### What you have to do:
Return the records verbatim.

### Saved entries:
■ ■ ■ ■

Relaxed structures: In2GaAlS6

Hydrostatic pressure was applied to In2GaAlS6. The atoms and the lattice relaxed at each pressure.

In2GaAlS6 (P-6m2), unstable to distortion according to a learned potential, relaxed in r2SCAN:
{"group": "P-6m2", "cell": {"a": 3.953, "c": 15.443}, "sites": [["Al", "1f", "2/3", "1/3", 0.5], ["Ga", "1c", "1/3", "2/3", 0], ["In", "2g", 0, 0, 0.2518], ["S", "1a", 0, 0, 0], ["S", "1b", 0, 0, 0.5], ["S", "2h", "1/3", "2/3", 0.1636], ["S", "2i", "2/3", "1/3", 0.3407]]}

In2GaAlS6 (P-6m2), at 0.5 GPa, relaxed in r2SCAN:
{"group": "P-6m2", "cell": {"a": 3.946, "c": 15.413}, "sites": [["Al", "1f", "2/3", "1/3", 0.5], ["Ga", "1c", "1/3", "2/3", 0], ["In", "2g", 0, 0, 0.2518], ["S", "1a", 0, 0, 0], ["S", "1b", 0, 0, 0.5], ["S", "2h", "1/3", "2/3", 0.1635], ["S", "2i", "2/3", "1/3", 0.3407]]}

In2GaAlS6 (P-6m2), at 1 GPa, relaxed in r2SCAN:
{"group": "P-6m2", "cell": {"a": 3.939, "c": 15.383}, "sites": [["Al", "1f", "2/3", "1/3", 0.5], ["Ga", "1c", "1/3", "2/3", 0], ["In", "2g", 0, 0, 0.2518], ["S", "1a", 0, 0, 0], ["S", "1b", 0, 0, 0.5], ["S", "2h", "1/3", "2/3", 0.1634], ["S", "2i", "2/3", "1/3", 0.3408]]}

In2GaAlS6 (P-6m2), at 1.5 GPa, relaxed in r2SCAN:
{"group": "P-6m2", "cell": {"a": 3.931, "c": 15.354}, "sites": [["Al", "1f", "2/3", "1/3", 0.5], ["Ga", "1c", "1/3", "2/3", 0], ["In", "2g", 0, 0, 0.2518], ["S", "1a", 0, 0, 0], ["S", "1b", 0, 0, 0.5], ["S", "2h", "1/3", "2/3", 0.1633], ["S", "2i", "2/3", "1/3", 0.3408]]}

In2GaAlS6 (P-6m2), at 1.5 GPa, relaxed in PBEsol:
{"group": "P-6m2", "cell": {"a": 3.926, "c": 15.205}, "sites": [["Al", "1f", "2/3", "1/3", 0.5], ["Ga", "1c", "1/3", "2/3", 0], ["In", "2g", 0, 0, 0.2516], ["S", "1a", 0, 0, 0], ["S", "1b", 0, 0, 0.5], ["S", "2h", "1/3", "2/3", 0.1632], ["S", "2i", "2/3", "1/3", 0.3407]]}

In2GaAlS6 (P-6m2), at 2 GPa, relaxed in r2SCAN:
{"group": "P-6m2", "cell": {"a": 3.924, "c": 15.326}, "sites": [["Al", "1f", "2/3", "1/3", 0.5], ["Ga", "1c", "1/3", "2/3", 0], ["In", "2g", 0, 0, 0.2518], ["S", "1a", 0, 0, 0], ["S", "1b", 0, 0, 0.5], ["S", "2h", "1/3", "2/3", 0.1632], ["S", "2i", "2/3", "1/3", 0.3408]]}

■ ■ ■ ■

### Result below:
Relaxed structures: In2GaAlS6

Hydrostatic pressure was applied to In2GaAlS6. The atoms and the lattice relaxed at each pressure.

In2GaAlS6 (P-6m2), unstable to distortion according to a learned potential, relaxed in r2SCAN:
{"group": "P-6m2", "cell": {"a": 3.953, "c": 15.443}, "sites": [["Al", "1f", "2/3", "1/3", 0.5], ["Ga", "1c", "1/3", "2/3", 0], ["In", "2g", 0, 0, 0.2518], ["S", "1a", 0, 0, 0], ["S", "1b", 0, 0, 0.5], ["S", "2h", "1/3", "2/3", 0.1636], ["S", "2i", "2/3", "1/3", 0.3407]]}

In2GaAlS6 (P-6m2), at 0.5 GPa, relaxed in r2SCAN:
{"group": "P-6m2", "cell": {"a": 3.946, "c": 15.413}, "sites": [["Al", "1f", "2/3", "1/3", 0.5], ["Ga", "1c", "1/3", "2/3", 0], ["In", "2g", 0, 0, 0.2518], ["S", "1a", 0, 0, 0], ["S", "1b", 0, 0, 0.5], ["S", "2h", "1/3", "2/3", 0.1635], ["S", "2i", "2/3", "1/3", 0.3407]]}

In2GaAlS6 (P-6m2), at 1 GPa, relaxed in r2SCAN:
{"group": "P-6m2", "cell": {"a": 3.939, "c": 15.383}, "sites": [["Al", "1f", "2/3", "1/3", 0.5], ["Ga", "1c", "1/3", "2/3", 0], ["In", "2g", 0, 0, 0.2518], ["S", "1a", 0, 0, 0], ["S", "1b", 0, 0, 0.5], ["S", "2h", "1/3", "2/3", 0.1634], ["S", "2i", "2/3", "1/3", 0.3408]]}

In2GaAlS6 (P-6m2), at 1.5 GPa, relaxed in r2SCAN:
{"group": "P-6m2", "cell": {"a": 3.931, "c": 15.354}, "sites": [["Al", "1f", "2/3", "1/3", 0.5], ["Ga", "1c", "1/3", "2/3", 0], ["In", "2g", 0, 0, 0.2518], ["S", "1a", 0, 0, 0], ["S", "1b", 0, 0, 0.5], ["S", "2h", "1/3", "2/3", 0.1633], ["S", "2i", "2/3", "1/3", 0.3408]]}

In2GaAlS6 (P-6m2), at 1.5 GPa, relaxed in PBEsol:
{"group": "P-6m2", "cell": {"a": 3.926, "c": 15.205}, "sites": [["Al", "1f", "2/3", "1/3", 0.5], ["Ga", "1c", "1/3", "2/3", 0], ["In", "2g", 0, 0, 0.2516], ["S", "1a", 0, 0, 0], ["S", "1b", 0, 0, 0.5], ["S", "2h", "1/3", "2/3", 0.1632], ["S", "2i", "2/3", "1/3", 0.3407]]}

In2GaAlS6 (P-6m2), at 2 GPa, relaxed in r2SCAN:
{"group": "P-6m2", "cell": {"a": 3.924, "c": 15.326}, "sites": [["Al", "1f", "2/3", "1/3", 0.5], ["Ga", "1c", "1/3", "2/3", 0], ["In", "2g", 0, 0, 0.2518], ["S", "1a", 0, 0, 0], ["S", "1b", 0, 0, 0.5], ["S", "2h", "1/3", "2/3", 0.1632], ["S", "2i", "2/3", "1/3", 0.3408]]}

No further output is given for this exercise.